The second potential extra cost is an extra dereferencing. The first DWORD_PTR of a c++ object (neglecting virtual inheritance) is a pointer to it’s virtual table –  a table that is common to all instances of the same class. A call to a virtual function is resolved by first dereferencing that vtable pointer, and only then calling the function at a fixed offset from the vtable start. Maciej Sinilo tried to isolate this cost by comparing calls via explicit function pointers to calls via virtual functions, and turns out the difference is practically non-measurable. (BTW, I didn’t check but I suspect part of the reason is the compiler’s ability to resolve that dereference in compile time, in many situations).

Pure-Virtual Extra Overhead??

Well, not really. At least not directly. But the function ‘containers’ – classes that are used as interfaces – do come with some extra weight.

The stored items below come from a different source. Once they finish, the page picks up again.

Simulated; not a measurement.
{"formula": "C3H5KN2O5", "space_group": "Pnnm", "property": "orbital make-up of the electronic states", "method": {"name": "r²SCAN+rVV10, with Löwdin's projections of the states", "program": "our DFT code", "known_error": "In our tests on 61 crystals, our DFT code and VASP agreed within 0.05 eV on a centre and 1 point on a share nine times in ten, but another choice of orbitals often changes a share by 10 to 60% of itself, and typically moves a centre by 0.1 eV, or by 0.3 for an early metal's d and 0.7 for a metal's p."}, "notes": ["Our DFT code projects the states on free atoms' orbitals, made orthogonal by Löwdin's method, and our own script averages over energy, so counts and shares are approximate.", "A shell's centre is the mean energy of the middle 80% of its filled states, over all its element's atoms, and its marks are the means around their 10% and 90% points. Its count includes its share of the bonds, so a formally empty shell has one too.", "Energies are from the valence-band top, and states are counted down to −12 eV, or −17 for K 3p. A shell may have gaps between its marks, so its centre is a mean and needn't be a level. Weight in a distant band can pull a mark far out, and the centre too.", "The shares of the highest filled and the lowest empty state are means over any states that are degenerate with them. Those within 0.3 eV can differ, since a flatter band nearby can outweigh that state.", "The rest of the states lies in shells that aren't named, such as most elements' outer s, or in no orbital, as between the atoms. Most metals' empty p shells aren't projected on, so their neighbours' counts and shares take in part of that weight.", "The remaining notes are on the crystal's structure and ground state.", "The gap in r²SCAN+rVV10 is typically 20 to 30% too narrow, by our tests."], "caution": "Some of these results are doubtful; see the notes after them.", "structure": {"cell": {"a": 7.669, "b": 12.686, "c": 6.531}, "sites": [["K", "4e", 0, 0, 0.2439], ["C", "4g", 0.1692, 0.2474, 0], ["C", "4g", 0.3637, 0.8584, 0], ["C", "4g", 0.3712, 0.2514, 0], ["O", "4g", 0.0946, 0.3349, 0], ["O", "4g", 0.0991, 0.1584, 0], ["O", "4g", 0.2171, 0.5381, 0], ["O", "4g", 0.3048, 0.9493, 0], ["O", "4g", 0.4446, 0.3375, 0], ["N", "4g", 0.2629, 0.7731, 0], ["N", "4g", 0.4547, 0.1573, 0], ["H", "4g", 0.1111, 0.5799, 0], ["H", "4g", 0.1315, 0.785, 0], ["H", "4g", 0.1795, 0.4642, 0], ["H", "4g", 0.3165, 0.7001, 0], ["H", "4g", 0.3831, 0.0889, 0]], "relaxed_in": "r²SCAN+rVV10", "starting_structure": "a measured one from the Crystallography Open Database"}, "values": {"filled_shells": {"K 3p": {"electrons_per_atom": 6.0, "centre_eV": -11.14, "lower_mark_eV": -11.6, "upper_mark_eV": -10.8}, "C 2p": {"electrons_per_atom": 1.8, "centre_eV": -6.11, "lower_mark_eV": -10.1, "upper_mark_eV": -3.2}, "O 2p": {"electrons_per_atom": 4.8, "centre_eV": -2.96, "lower_mark_eV": -6.8, "upper_mark_eV": -0.5}, "N 2p": {"electrons_per_atom": 4.0, "centre_eV": -5.29, "lower_mark_eV": -9.8, "upper_mark_eV": -0.8}, "H 1s": {"electrons_per_atom": 0.4, "centre_eV": -7.3, "lower_mark_eV": -9.5, "upper_mark_eV": -4.4}}, "shares_within_0.3_eV_of_the_valence_band_top_percent": {"O 2p": 80, "C 2p": 7, "N 2p": 6, "H 1s": 1, "the rest": 6}, "shares_within_0.3_eV_of_the_conduction_band_bottom_percent": {"C 2p": 49, "O 2p": 38, "N 2p": 8, "the rest": 5}, "shares_of_the_highest_filled_state_percent": {"O 2p": 80, "N 2p": 7, "C 2p": 7, "the rest": 5}, "shares_of_the_lowest_empty_state_percent": {"C 2p": 50, "O 2p": 39, "N 2p": 6, "the rest": 5}}, "ground_state": {"method": "r²SCAN+rVV10", "program": "our DFT code", "energy_above_hull_meV_per_atom": 56, "magnetic_order": "none"}, "notes_on_the_results": {"notes": ["What a shell has below the lowest energy that is counted, as in the 2s bands of N, O and F, is left out, so its count can be short. That limit may run through a band here, so the marks and centres of C 2p may depend on it.", "The highest energy at which K 3p holds most of the states is −10.78 eV, and the next band begins 0.95 eV above that.", "The remaining notes are on the crystal's structure and ground state.", "Its volume ends 7% smaller than in the measured structure from which it began."]}, "run_times": {"this_property": ["Our DFT code, r²SCAN+rVV10 single point with density of states (64 atoms, 48 k-points, 360-point k-mesh for the density of states): 99 s on 16 vCPUs (AMD EPYC)."]}}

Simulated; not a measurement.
{"formula": "C36H30O6", "space_group": "P-1", "property": "electric field gradients and quadrupole couplings", "method": {"name": "r²SCAN+rVV10", "program": "dft", "known_error": "In our tests on 74 crystals, 83 quadrupole couplings of various elements lay typically 10% from the measured ones, and within 25% four times in five, though small ones can be far off."}, "notes": ["The gradients are for atoms at rest. Vzz is the tensor's principal value of largest size. A coupling is the size of eQVzz/h, for the isotope's tabulated quadrupole moment Q (Stone, IAEA, INDC(NDS)-0833, 2021). A site's number counts its element's sites in the structure's order.", "Our tests had no ²H. Where water or a CH₃, NH₃ or NH₄ group turns, a measured coupling is an average, and can be far smaller.", "The remaining notes are on the crystal's structure and ground state.", "In a crystal of molecules, the gap in r²SCAN+rVV10 was typically 35 to 45% narrower than by G₀W₀ in our tests."], "caution": "Some of these results are doubtful; see the notes after them.", "values": {"sites": {"C1": {"Vzz_1e21_V_per_m2": -3.22, "asymmetry": 0.98}, "C2": {"Vzz_1e21_V_per_m2": 1.55, "asymmetry": 0.23}, "C3": {"Vzz_1e21_V_per_m2": 1.83, "asymmetry": 0.25}, "C4": {"Vzz_1e21_V_per_m2": 1.35, "asymmetry": 0.44}, "C5": {"Vzz_1e21_V_per_m2": 0.9, "asymmetry": 0.45}, "C6": {"Vzz_1e21_V_per_m2": -3.12, "asymmetry": 0.99}, "C7": {"Vzz_1e21_V_per_m2": 3.29, "asymmetry": 0.53}, "C8": {"Vzz_1e21_V_per_m2": 1.51, "asymmetry": 0.36}, "C9": {"Vzz_1e21_V_per_m2": 3.32, "asymmetry": 0.63}, "C10": {"Vzz_1e21_V_per_m2": 0.79, "asymmetry": 0.39}, "C11": {"Vzz_1e21_V_per_m2": 0.84, "asymmetry": 0.23}, "C12": {"Vzz_1e21_V_per_m2": 1.77, "asymmetry": 0.25}, "C13": {"Vzz_1e21_V_per_m2": 1.91, "asymmetry": 0.42}, "C14": {"Vzz_1e21_V_per_m2": 1.39, "asymmetry": 0.28}, "C15": {"Vzz_1e21_V_per_m2": 2.0, "asymmetry": 0.42}, "C16": {"Vzz_1e21_V_per_m2": -3.18, "asymmetry": 0.87}, "C17": {"Vzz_1e21_V_per_m2": 3.27, "asymmetry": 0.67}, "C18": {"Vzz_1e21_V_per_m2": 2.05, "asymmetry": 0.44}, "H1": {"Vzz_1e21_V_per_m2": 3.01, "asymmetry": 0.05, "isotope": "2H", "quadrupole_coupling_size_MHz": 0.208, "highest_NQR_line_MHz": 0.159}, "H2": {"Vzz_1e21_V_per_m2": 3.05, "asymmetry": 0.06, "isotope": "2H", "quadrupole_coupling_size_MHz": 0.211, "highest_NQR_line_MHz": 0.161}, "H3": {"Vzz_1e21_V_per_m2": 3.01, "asymmetry": 0.06, "isotope": "2H", "quadrupole_coupling_size_MHz": 0.208, "highest_NQR_line_MHz": 0.159}, "H4": {"Vzz_1e21_V_per_m2": 2.78, "asymmetry": 0.03, "isotope": "2H", "quadrupole_coupling_size_MHz": 0.192, "highest_NQR_line_MHz": 0.146}, "H5": {"Vzz_1e21_V_per_m2": 3.0, "asymmetry": 0.06, "isotope": "2H", "quadrupole_coupling_size_MHz": 0.207, "highest_NQR_line_MHz": 0.158}, "H6": {"Vzz_1e21_V_per_m2": 2.78, "asymmetry": 0.02, "isotope": "2H", "quadrupole_coupling_size_MHz": 0.192, "highest_NQR_line_MHz": 0.145}, "H7": {"Vzz_1e21_V_per_m2": 2.7, "asymmetry": 0.03, "isotope": "2H", "quadrupole_coupling_size_MHz": 0.187, "highest_NQR_line_MHz": 0.142}, "H8": {"Vzz_1e21_V_per_m2": 2.79, "asymmetry": 0.03, "isotope": "2H", "quadrupole_coupling_size_MHz": 0.193, "highest_NQR_line_MHz": 0.146}, "H9": {"Vzz_1e21_V_per_m2": 2.81, "asymmetry": 0.04, "isotope": "2H", "quadrupole_coupling_size_MHz": 0.194, "highest_NQR_line_MHz": 0.148}, "H10": {"Vzz_1e21_V_per_m2": 2.76, "asymmetry": 0.03, "isotope": "2H", "quadrupole_coupling_size_MHz": 0.191, "highest_NQR_line_MHz": 0.144}, "H11": {"Vzz_1e21_V_per_m2": 3.03, "asymmetry": 0.07, "isotope": "2H", "quadrupole_coupling_size_MHz": 0.209, "highest_NQR_line_MHz": 0.161}, "H12": {"Vzz_1e21_V_per_m2": 2.75, "asymmetry": 0.02, "isotope": "2H", "quadrupole_coupling_size_MHz": 0.19, "highest_NQR_line_MHz": 0.143}, "H13": {"Vzz_1e21_V_per_m2": 2.82, "asymmetry": 0.04, "isotope": "2H", "quadrupole_coupling_size_MHz": 0.195, "highest_NQR_line_MHz": 0.148}, "H14": {"Vzz_1e21_V_per_m2": 2.81, "asymmetry": 0.02, "isotope": "2H", "quadrupole_coupling_size_MHz": 0.194, "highest_NQR_line_MHz": 0.146}, "H15": {"Vzz_1e21_V_per_m2": 3.0, "asymmetry": 0.07, "isotope": "2H", "quadrupole_coupling_size_MHz": 0.207, "highest_NQR_line_MHz": 0.159}, "O1": {"Vzz_1e21_V_per_m2": 13.6, "asymmetry": 0.14, "Vzz_axis": "at 36° to its shortest bond (to C)", "isotope": "17O", "quadrupole_coupling_size_MHz": 8.39, "highest_NQR_line_MHz": 2.51}, "O2": {"Vzz_1e21_V_per_m2": 13.8, "asymmetry": 0.18, "Vzz_axis": "at 37° to its shortest bond (to C)", "isotope": "17O", "quadrupole_coupling_size_MHz": 8.55, "highest_NQR_line_MHz": 2.55}, "O3": {"Vzz_1e21_V_per_m2": 13.9, "asymmetry": 0.15, "Vzz_axis": "at 36° to its shortest bond (to C)", "isotope": "17O", "quadrupole_coupling_size_MHz": 8.59, "highest_NQR_line_MHz": 2.57}}}, "structure": {"cell": {"a": 7.592, "b": 8.319, "c": 11.523, "alpha": 97.54, "beta": 99.83, "gamma": 99.13}, "sites": [["C", "2i", 0.015, 0.2073, 0.1011], ["C", "2i", 0.0611, 0.3853, 0.6014], ["C", "2i", 0.0943, 0.4246, 0.7278], ["C", "2i", 0.1102, 0.9098, 0.8708], ["C", "2i", 0.2134, 0.2303, 0.1075], ["C", "2i", 0.2262, 0.3922, 0.5691], ["C", "2i", 0.2506, 0.7139, 0.9376], ["C", "2i", 0.282, 0.8591, 0.8962], ["C", "2i", 0.2783, 0.4497, 0.7659], ["C", "2i", 0.2817, 0.3724, 0.452], ["C", "2i", 0.2858, 0.914, 0.5924], ["C", "2i", 0.3114, 0.8223, 0.2049], ["C", "2i", 0.3709, 0.5992, 0.9726], ["C", "2i", 0.3799, 0.9539, 0.3021], ["C", "2i", 0.3916, 0.4735, 0.8846], ["C", "2i", 0.4355, 0.0313, 0.6746], ["C", "2i", 0.4583, 0.7622, 0.1757], ["C", "2i", 0.4781, 0.627, 0.0882], ["H", "2i", -0.0043, 0.4309, 0.7843], ["H", "2i", 0.0684, 0.6417, 0.4592], ["H", "2i", 0.0837, 1.0201, 0.8365], ["H", "2i", 0.1641, 0.313, 0.3827], ["H", "2i", 0.1714, 0.7773, 0.1619], ["H", "2i", 0.1853, 0.9784, 0.5482], ["H", "2i", 0.2152, 0.8277, 0.6409], ["H", "2i", 0.2483, 0.2546, 0.0226], ["H", "2i", 0.262, 0.1192, 0.1284], ["H", "2i", 0.2866, 0.3345, 0.176], ["H", "2i", 0.302, 0.0295, 0.348], ["H", "2i", 0.3361, 0.4906, 0.4277], ["H", "2i", 0.3395, 0.8443, 0.5241], ["H", "2i", 0.3876, 0.2975, 0.4513], ["H", "2i", 0.4127, 0.9218, 0.8857], ["O", "2i", 0.0697, 0.672, 0.9407], ["O", "2i", 0.3605, 0.4322, 0.6689], ["O", "2i", 0.3864, 0.1477, 0.7509]], "relaxed_in": "r²SCAN+rVV10", "starting_structure": "a measured one from the Crystallography Open Database"}, "ground_state": {"method": "r²SCAN+rVV10", "program": "dft", "energy_above_hull_meV_per_atom": 240, "magnetic_order": "none"}, "notes_on_the_results": {"notes": ["By Löwdin's projections, O1's p orbital along the axis of Vzz holds 1.28 electrons, and the two across it 1.67 each on average; O2's p orbital along the axis of Vzz holds 1.28 electrons, and the two across it 1.67 each on average; O3's p orbital along the axis of Vzz holds 1.28 electrons, and the two across it 1.67 each on average. These counts move charge from anions to cations, so they compare only between sites with like neighbours, and to about 0.03 electron. In our tests such counts followed large changes of a gradient, but not always those of about 10%.", "Where the asymmetry is near 1, Vzz's sign and axis say little."]}, "run_times": {"this_property": ["r²SCAN+rVV10 single point with electric field gradients (72 atoms, 72 k-points): 74 s on 16 vCPUs (Intel Xeon).", "r²SCAN+rVV10 single point (72 atoms, 72 k-points): 68 s on 16 vCPUs (Intel Xeon).", "Together these used 38 vCPU-minutes."]}}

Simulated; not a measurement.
{"formula": "C10H14N3O8P", "space_group": "P-1", "property": "spin–orbit splittings at the band edges", "method": {"name": "r²SCAN with spin–orbit coupling", "program": "dft", "known_error": "In our tests on 11 semiconductors with no atom heavier than tellurium, r²SCAN's split-off energies were typically 5% under the measured ones (in Carrier and Wei, arXiv:cond-mat/0403409), while its gaps are usually too narrow, and its spin splittings have had only one test against measurement (Sakano et al., arXiv:1205.3005)."}, "notes": ["The bands, and so the gap, were made self-consistent with spin–orbit coupling, with no atom moved.", "The crystal has an inversion, which with time reversal keeps every level twofold, so no band's spins are split.", "Coordinates of k are in the reciprocal axes of the conventional cell.", "The remaining notes are on the crystal's structure and ground state.", "In a crystal of molecules, the gap in r²SCAN+rVV10 was typically 35 to 45% narrower than by G₀W₀ in our tests."], "caution": "The crystal's structure or ground state is in some doubt; see the notes after the results.", "structure": {"cell": {"a": 6.791, "b": 10.573, "c": 10.597, "alpha": 107.92, "beta": 101.11, "gamma": 104.46}, "sites": [["C", "2i", 0.0252, 0.374, 0.3407], ["C", "2i", 0.1508, 0.8778, 0.9195], ["C", "2i", 0.2045, 0.3564, 0.1075], ["C", "2i", 0.2064, 0.6021, 0.9086], ["C", "2i", 0.2226, -0.0089, 0.5597], ["C", "2i", 0.2293, 0.9344, 0.4169], ["C", "2i", 0.3137, 0.0178, 0.3501], ["C", "2i", 0.3239, 0.1441, 0.624], ["C", "2i", 0.3928, 0.1629, 0.4176], ["C", "2i", 0.3948, 0.2273, 0.5542], ["H", "2i", 0.073, 0.9461, 0.7737], ["H", "2i", 0.1604, 0.4713, 0.3882], ["H", "2i", 0.0602, 0.2938, 0.3769], ["H", "2i", 0.1127, 0.6061, 0.6298], ["H", "2i", 0.1636, 0.3316, -0.0041], ["H", "2i", 0.1281, 0.4883, 0.8588], ["H", "2i", 0.1526, 0.9118, 0.0282], ["H", "2i", 0.2973, 0.4679, 0.1619], ["H", "2i", 0.2378, 0.6345, 0.0205], ["H", "2i", 0.2983, 0.2925, 0.132], ["H", "2i", 0.3136, 0.9095, 0.9134], ["H", "2i", 0.3207, 0.9706, 0.2458], ["H", "2i", 0.3552, 0.6313, 0.8835], ["H", "2i", 0.4593, 0.3408, 0.606], ["P", "2i", 0.0344, 0.6853, 0.8439], ["O", "2i", 0.019, 0.9345, 0.8504], ["O", "2i", 0.112, 0.7036, 0.3999], ["O", "2i", 0.1366, 0.7429, 0.2138], ["O", "2i", 0.1322, 0.9194, 0.6178], ["O", "2i", 0.3838, 0.1483, 0.8465], ["O", "2i", 0.3669, 0.3387, 0.8142], ["O", "2i", 0.4614, 0.6233, 0.5963], ["O", "2i", 0.5006, 0.1874, 0.2318], ["N", "2i", 0.153, 0.7847, 0.3397], ["N", "2i", 0.3581, 0.2144, 0.7712], ["N", "2i", 0.4831, 0.2475, 0.3467]], "relaxed_in": "r²SCAN+rVV10", "starting_structure": "a measured one from the Crystallography Open Database"}, "values": {"r²SCAN_gap_without_the_coupling_eV": 2.29, "r²SCAN_gap_with_the_coupling_eV": 2.29, "valence_top_at": "near k = (−0.46, 0.17, 0.54)", "conduction_bottom_at": "near k = (0.26, −0.48, 0.36)", "valence_spin_splitting_meV": 0, "valence_spin_splitting_coefficient_α_eV_Å": 0, "conduction_spin_splitting_meV": 0, "conduction_spin_splitting_coefficient_α_eV_Å": 0}, "ground_state": {"method": "r²SCAN+rVV10", "program": "dft", "energy_above_hull_meV_per_atom": 550, "magnetic_order": "none"}, "notes_on_the_results": {"notes": ["Without the coupling, neither edge is a threefold level that lies clear of the other bands, so no split-off energy is given.", "The remaining notes are on the crystal's structure and ground state.", "The crystal's relaxation moved far from the starting structure.", "Its volume ends 10% smaller and its cell's a ends 8% shorter than in the measured structure from which it began. The calculation leaves out thermal and zero-point expansion."]}, "run_times": {"this_property": ["r²SCAN single point, 2 runs (72 atoms): 11 s (16 k-points) and 42 s (72 k-points) on 16 vCPUs.", "r²SCAN single point with band energies, 2 runs (72 atoms, 16 k-points): 24 s (bands at 38 k-points) and 38 s (bands at 78 k-points) on 16 vCPUs.", "r²SCAN+SOC single point with band energies (72 atoms, 16 k-points, with a search for the band edges over many further k-points): 29 s on 16 vCPUs (AMD EPYC).", "Together these used 38 vCPU-minutes."]}}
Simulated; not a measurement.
{"formula": "BaNiCr2O8", "space_group": "R-3", "property": "orbital make-up of the electronic states", "method": {"name": "r²SCAN+U (U = 2.4 eV on Ni and 1 eV on Cr), with Löwdin's projections of the states", "program": "our DFT code", "known_error": "In our tests on eleven compounds of Cr to Ni, VASP's U, which acts on other orbitals than our DFT code's, gave the d states 1 to 9 points more of the valence edge, in one made the lowest empty state another band's, and moved the d states' centre up by up to 0.4 eV and the anion's p down by up to 0.6 in the five where those were compared, while another choice of orbitals often changes a share by 10 to 60% of itself."}, "notes": ["Our DFT code projects the states on free atoms' orbitals, made orthogonal by Löwdin's method, and our own script averages over energy, so counts and shares are approximate.", "A shell's centre is the mean energy of the middle 80% of its filled states, over all its element's atoms, and its marks are the means around their 10% and 90% points. Its count includes its share of the bonds, so a formally empty shell has one too.", "What a shell has below the lowest energy that is counted, as in the 2s bands of N, O and F, is left out, so its count can be short.", "Energies are from the valence-band top, and states are counted down to −12 eV, or −17 for Ba 5p. A shell may have gaps between its marks, so its centre is a mean and needn't be a level. Weight in a distant band can pull a mark far out, and the centre too.", "The U lowers the filled states of the shell that it acts on and raises the empty ones, so these figures depend on its size.", "The shares of the highest filled and the lowest empty state are means over any states that are degenerate with them. Those within 0.3 eV can differ, since a flatter band nearby can outweigh that state.", "The rest of the states lies in shells that aren't named, such as most elements' outer s, or in no orbital, as between the atoms. Most metals' empty p shells aren't projected on, so their neighbours' counts and shares take in part of that weight.", "The empty d shell of Ba is projected on for the shares, and not for the counts.", "The d shell of Ba is wide enough to take in part of the neighbours' states, so its weight in the filled states can be too high.", "These states are calculated without spin–orbit coupling, which would split Ba 5p.", "The remaining notes are on the crystal's structure and ground state.", "In our tests on oxides of divalent Mn or Ni, the gap in r²SCAN with a U was mostly too narrow, by up to 1.8 eV.", "r²SCAN+U can choose the wrong magnetic order, or give one to a crystal that really has none."], "caution": "The crystal's structure or ground state is in some doubt; see the notes after the results.", "values": {"filled_shells": {"Ba 5p": {"electrons_per_atom": 5.9, "centre_eV": -10.64, "lower_mark_eV": -10.7, "upper_mark_eV": -10.0}, "Ni 3d": {"electrons_per_atom": 8.1, "centre_eV": -2.32, "lower_mark_eV": -5.0, "upper_mark_eV": -0.5}, "Cr 3d": {"electrons_per_atom": 3.9, "centre_eV": -3.93, "lower_mark_eV": -5.0, "upper_mark_eV": -2.4}, "O 2p": {"electrons_per_atom": 4.8, "centre_eV": -2.48, "lower_mark_eV": -4.6, "upper_mark_eV": -0.7}}, "shares_within_0.3_eV_of_the_valence_band_top_percent": {"O 2p": 76, "Ni 3d": 19, "Cr 3d": 2, "the rest": 2}, "shares_within_0.3_eV_of_the_conduction_band_bottom_percent": {"Cr 3d": 54, "O 2p": 35, "Ni 3d": 4, "Ba 5d": 2, "the rest": 5}, "shares_of_the_highest_filled_state_percent": {"O 2p": 78, "Ni 3d": 19, "Cr 3d": 1, "Ba 5d": 1, "the rest": 2}, "shares_of_the_lowest_empty_state_percent": {"Cr 3d": 53, "O 2p": 30, "Ni 3d": 10, "Ba 5d": 2, "the rest": 4}, "other_spins_edge_below_the_valence_band_top_eV": 0.39, "other_spins_edge_above_the_conduction_band_bottom_eV": 0.03, "top_and_bottom_have_opposite_spins": true}, "structure": {"cell": {"a": 5.009, "c": 21.837}, "sites": [["Ba", "3a", 0, 0, 0], ["Ni", "3b", 0, 0, 0.5], ["Cr", "6c", 0, 0, 0.2427], ["O", "6c", 0, 0, 0.318], ["O", "18f", 0.0106, 0.3618, 0.8879]], "relaxed_in": "r²SCAN+U (U = 2.4 eV on Ni and 1 eV on Cr)", "starting_structure": "a calculated one from the Alexandria database"}, "ground_state": {"method": "r²SCAN+U", "program": "our DFT code", "energy_above_hull_meV_per_atom": 31, "magnetic_order": "ferromagnetic", "kind_of_order_is_decided_in_this_method": false}, "notes_on_the_results": {"notes": ["The highest energy at which Ba 5p holds most of the states is −10.46 eV, and the next band begins 5.00 eV above that.", "The remaining notes are on the crystal's structure and ground state.", "The magnetic order is undecided, since the lowest states are too close to rank with confidence."]}, "run_times": {"this_property": ["Our DFT code, r²SCAN+U single point with density of states, 2 runs (12 atoms, 6×6×6 k-mesh, 13×13×13 k-mesh for the density of states, spin-polarised): 55 to 68 s each on 16 vCPUs (AMD EPYC).", "Of these, the runs added for the analysis of the shells (methods run: r²SCAN+U) used 18 vCPU-minutes.", "Of these, the runs added for the analysis of the band edges (methods run: r²SCAN+U) used 15 vCPU-minutes.", "A calculation may also rest on runs that weren't added for it."]}}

To put it short, an interface class by default has its own constructor and destructor – just like any other class. These are called just before/after a child class constructor/destructor – as you would expect in any hierarchy.

But wait… what? Why? If you didn’t provide an implementation for such a constructor,  what can it possibly do?

What every compiler-generated constructor does: set up the class vtable pointer. In this case, it is a very short lived pointer – one that is immediately overwritten by the child ctor.

Take the following code:

class A
{
public:
	__declspec(noinline) A()
		{ _tprintf_s(_T(" A::A "));}
	virtual ~A()
		{ _tprintf_s(_T(" A::~A "));}

	virtual	void	f() = 0;
	virtual	void	g() = 0;
};

class B : public A
{
public:
	__declspec(noinline) B()
		{ _tprintf_s(_T(" B::B "));}
	virtual ~B()
		{ _tprintf_s(_T(" B::~B "));}

	virtual	void	f()
		{ _tprintf_s(_T(" B::f "));}
	virtual	void	g()
		{ _tprintf_s(_T(" B::g "));}
};

int _tmain(int argc, _TCHAR* argv[])
{
	B b;
	return 0;
}

The order of events in B’s construction is as follows:

(1) The child ctor, B::B() is called and immediatly calls the parent ctor A::A().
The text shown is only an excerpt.